In regard to whether real analysis makes "water-tight" proofs possible, I would say that even that statement is highly debatable. In any scientific endeavor, what is considered as "water-tight" today often becomes not so after some time. In fact, Henry Poincare made that observation in one of his speeches. How do we know for sure that we have not made some kind of implicit assumptions based on what we currently consider as "self-evident"?

Generally speaking, what is considered as a valid proof is driven more by the fame of the one who produces the alleged proof than by mere merit. Take, for example, Any Wile's "proof" of Fermat's Last Theorem. Have you seen it and understood it yourself? If not, why do you accept that it has been proved? It seems to me that, just like other things in the human world, what is "true" is a matter of social consensus. In this case, it is more like the lack of dissent opinion from a very small elite group of experts. In the history of math, there are many math geniuses who did not water-tight proofs or produced proofs with errors. For example, Riemann's proof of his mapping theorem was known to be defective. It was not cleaned up until many years later. Yet, the idea was correct. In addition, it is commonly known the Euclid's work is full of holes. Yet, that fact has not prevented him from making an important contribution to mathematics. Thus, it seems that the importance of formality in general and of real analysis in particular has been oversold.

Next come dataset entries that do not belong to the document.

129
Lattice="8.0246 -7.885 -0.014 -8.0281 -7.8885 -0.014 0 -0.165 -18.8418" pbc="T T T"
O -3.063 -11.005 -17.607
O 1.038 -10.998 -17.587
O 4.945 -10.999 -17.628
O -6.979 -7.051 -17.598
O -3.071 -7.073 -17.614
O 1.05 -7.067 -17.593
O 4.959 -7.056 -17.62
O 1.062 -3.112 -17.595
Ba -1.025 -13.049 -17.498
Ba -1.025 -9.142 -17.494
Ba -1.023 -5.189 -17.495
Ba -1.018 -1.197 -17.492
Ba 3.013 -12.918 -17.433
Ba -5.025 -8.988 -17.427
Ba 3.018 -8.983 -17.426
Ba 3.008 -5.034 -17.421
O -1.012 -3.233 -15.801
O -1.012 -7.266 -15.713
O 7.014 -7.19 -15.686
O -1.014 -11.232 -15.619
Pt 1.009 -14.912 -15.538
Pt -3.028 -10.979 -15.52
Pt 0.999 -10.976 -15.512
Pt -3.027 -7.077 -15.531
Pt 1.003 -7.076 -15.523
Pt 4.992 -7.024 -15.533
Pt -3.009 -3.11 -15.527
Pt 0.986 -3.112 -15.52
O -5.034 -10.752 -15.34
O 3.006 -10.747 -15.347
O -5.019 -6.782 -15.344
O 2.995 -6.784 -15.342
Ba -1.01 -12.989 -13.568
Ba -1.013 -9.038 -13.573
Ba 7.016 -8.99 -13.598
Ba -1.013 -5.124 -13.62
O 0.979 -14.867 -13.481
Ba 3.024 -12.82 -13.51
O -2.986 -10.962 -13.457
Ba -5.049 -8.892 -13.507
Ba 3.026 -8.891 -13.508
O -2.992 -7.065 -13.474
O 0.967 -7.062 -13.464
O 5.024 -6.977 -13.478
Ba 2.976 -4.936 -13.499
O -2.94 -3.08 -13.469
O 0.916 -3.082 -13.462
O 0.961 -10.959 -13.447
O 7.016 -8.553 -11.069
O -1.014 -5.419 -11.079
Ba 0.991 -14.859 -10.808
O 3.015 -12.9 -10.82
O -1.011 -12.832 -10.826
Ba -3.022 -10.93 -10.781
Ba 0.999 -10.934 -10.784
O -5.042 -8.974 -10.817
O -1.007 -9.033 -10.82
O 3.01 -8.972 -10.82
Ba -3.015 -7.006 -10.798
Ba 0.988 -7.002 -10.798
Ba 5.008 -6.974 -10.788
O 2.983 -5.011 -10.807
Ba -2.985 -3.047 -10.757
Ba 0.97 -3.048 -10.771
O -0.999 -3.052 -9.404
Ba -0.999 -12.911 -8.105
Ba 2.977 -12.91 -8.088
O -2.946 -10.92 -8.084
O 0.924 -10.92 -8.056
Ba -5.026 -8.938 -8.085
Ba -1.003 -8.944 -8.092
Ba 2.976 -8.936 -8.092
O -3.001 -6.971 -8.061
O 5.026 -6.98 -8.056
Ba -1.001 -5.029 -8.063
Ba 2.995 -5.029 -8.078
Ba -0.999 -1.062 -8.075
O 0.977 -14.875 -8.048
O 0.975 -6.971 -8.035
O 4.579 -10.918 -7.851
O 1.415 -3.033 -7.789
O -0.963 -12.87 -5.435
O 2.954 -12.908 -5.403
Ba -3.038 -11.011 -5.393
O -5.062 -8.889 -5.4
O -0.967 -8.944 -5.43
O 2.946 -8.894 -5.401
Ba 5.018 -7.071 -5.36
Ba -3.007 -7.048 -5.359
O -0.972 -4.967 -5.395
O 2.964 -5.033 -5.389
O -0.961 -1.055 -5.395
Ba 0.986 -14.813 -5.301
Ba 1.01 -10.854 -5.315
Ba 0.978 -6.905 -5.284
Ba -3.041 -3.105 -5.313
Ba 1.03 -2.977 -5.257
O -3.019 -9.166 -3.555
O 5.013 -5.185 -3.557
O -3.019 -5.241 -3.465
Pt -1.014 -12.86 -3.368
O 5.007 -9.11 -3.446
Pt -1.022 -8.924 -3.364
Pt -5.014 -8.895 -3.344
Pt 2.992 -8.894 -3.345
Pt -5.026 -4.979 -3.333
Pt -1.015 -4.958 -3.338
Pt 3.011 -4.983 -3.333
Pt -1 -1.011 -3.337
O 0.993 -12.602 -3.234
O -7.023 -8.699 -3.15
O 0.986 -8.698 -3.203
O 0.999 -4.82 -3.131
Ba -3.031 -10.919 -1.46
Ba 4.997 -6.972 -1.457
Ba 1.006 -14.701 -1.392
Ba 1.005 -10.77 -1.388
Ba -3.025 -6.982 -1.432
Ba 1.002 -6.845 -1.369
Ba -3.027 -3.031 -1.437
Ba 1.009 -2.892 -1.373
O -1.06 -12.841 -1.296
O -4.968 -8.901 -1.256
O -1.068 -8.908 -1.29
O 3.036 -8.89 -1.258
O 6.975 -8.88 -1.28
O -1.063 -4.953 -1.265
O -4.987 -4.939 -1.248
O 3.059 -4.949 -1.248

One interstitial Pt atom (Ba48O64Pt17, charge +2), relaxed in r2SCAN:
129
Lattice="8.0246 -7.885 -0.014 -8.0281 -7.8885 -0.014 0 -0.165 -18.8418" pbc="T T T"
O 0.964 -14.966 -17.612
O -3.006 -11.049 -17.608
O 1.039 -10.986 -17.608
O 1.048 -7.059 -17.605
O -3.011 -7.001 -17.611
O 4.99 -6.957 -17.569
Ba -0.971 -5.187 -17.567
O -3.068 -3.195 -17.563
O 0.992 -3.081 -17.584
Ba -0.969 -12.879 -17.548
Ba -5.006 -9.026 -17.522
Ba -1.022 -9.032 -17.521
Ba -5.063 -5.13 -17.503
Ba 2.97 -5.029 -17.492
Ba 2.962 -9.02 -17.404
Ba -0.962 -1.144 -17.405
O -1.009 -3.395 -15.702
Pt 1.008 -14.868 -15.554
O -1.006 -14.603 -15.556
O -5.018 -10.846 -15.599
O -1.014 -7.263 -15.566
O -5.009 -7.181 -15.613
Pt 5.022 -6.973 -15.585
Pt -3.01 -3.174 -15.581
Pt -3.007 -11.089 -15.541
Pt 0.982 -11.071 -15.547
O -1.016 -10.758 -15.513
Pt -3.004 -6.924 -15.545
Pt 0.981 -6.942 -15.549
Pt 1.001 -3.151 -15.523
O 2.994 -10.909 -15.319
O 3 -7.05 -15.307
Pt 5.065 -9.018 -14.142
Ba -4.888 -8.991 -13.606
Ba -1.128 -8.985 -13.556
Ba -0.998 -5.074 -13.552
O 1.101 -14.752 -13.469
Ba -1.003 -12.889 -13.532
O 0.904 -11.103 -13.461
O -3.024 -11.009 -13.462
O 5.085 -7.094 -13.516
O -3.013 -6.971 -13.464
O 0.89 -6.873 -13.462
Ba -5.019 -5.054 -13.534
Ba 3.004 -5.034 -13.532
O -2.923 -3.054 -13.515
Ba 2.366 -8.978 -13.366
O 1.078 -3.219 -13.439
Ba -0.305 -1.078 -13.291
O -5.052 -8.962 -10.87
O -1.039 -12.934 -10.791
O 3.055 -12.857 -10.815
Ba -3.015 -10.956 -10.764
Ba 5.024 -10.871 -10.785
O -0.973 -8.959 -10.829
O 2.924 -8.948 -10.764
Ba -3.009 -6.964 -10.766
Ba 5.023 -7.046 -10.765
O 3.055 -5.054 -10.799
O -1.043 -4.98 -10.795
Ba 0.948 -10.978 -10.706
Ba -6.953 -6.927 -10.69
Ba 0.943 -6.939 -10.705
Ba 1.073 -3.113 -10.686
O -0.887 -1.063 -10.743
O 1.024 -14.825 -8.071
O -3.019 -10.899 -8.087
O 0.988 -10.914 -8.069
O 5.018 -10.872 -8.109
O -3.016 -6.961 -8.086
O 5.017 -6.984 -8.093
O 0.986 -6.938 -8.067
O 1.025 -3.027 -8.054
Ba -1.023 -12.91 -8.044
Ba -5.007 -8.949 -8.05
Ba -1.017 -8.948 -8.049
Ba 2.99 -8.946 -8.045
Ba -4.994 -4.979 -8.028
Ba -1.021 -4.985 -8.034
Ba 3.028 -5.03 -8.025
Ba -0.98 -1.064 -8.026
O -1.01 -12.822 -5.438
O 3.001 -12.803 -5.433
O -5.032 -8.872 -5.443
O -1.001 -8.871 -5.44
O 3.001 -8.87 -5.404
O 7.032 -8.867 -5.397
O -0.998 -4.921 -5.434
O 3.006 -4.935 -5.417
Ba -3.014 -10.925 -5.322
Ba 0.992 -10.912 -5.307
Ba -7.021 -6.966 -5.296
Ba -3.013 -6.979 -5.32
Ba 0.996 -6.965 -5.297
Ba 5.015 -6.989 -5.3
Ba -3.01 -3.024 -5.301
Ba 1.008 -3.024 -5.289
O 0.998 -13.02 -3.367
Pt -1.013 -12.764 -3.373
Pt 3.006 -12.757 -3.37
O -3.015 -9.078 -3.426
O 1.001 -9.073 -3.374
O 5.014 -9.081 -3.393
Pt -5.022 -8.818 -3.374
Pt -1.009 -8.814 -3.372
O 5.011 -5.153 -3.383
O -3.011 -5.124 -3.419
Pt -1.004 -4.868 -3.37
Pt 3.006 -4.874 -3.353
Pt 3.01 -8.817 -3.338
Pt 7.018 -8.817 -3.331
O 1 -5.138 -3.344
O 1 -1.197 -3.336
Ba -3.018 -10.887 -1.463
Ba 1.012 -10.887 -1.453
Ba -3.019 -6.936 -1.462
Ba -7.037 -6.962 -1.433
Ba 1.016 -6.965 -1.442
Ba 5.01 -6.939 -1.423
Ba -3.018 -2.999 -1.424
Ba 0.993 -3.003 -1.419
O -1.011 -12.785 -1.307
O 3.009 -12.798 -1.292
O -5.01 -8.845 -1.309
O -1.017 -8.845 -1.306
O -1.014 -4.902 -1.309
O 3.01 -4.896 -1.276
O 3.019 -8.851 -1.247
O 7.004 -8.85 -1.237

It seems that our basic disagreement has something to do with your unfamiliarity with the history and philosophy of mathematics. Many people think of math as the last bulwark of certainty. It is not. Math has lost its certainty since the emergence of non-Euclidean geometry. I tend to agree with you that if you have an axiomatic system and you deduce your conclusion through careful logical reasoning in every step, then you can achieve a high degree of certainty. But what about the assumptions of the system? By definition, the axioms are assumed to be true. They are not subject to tests.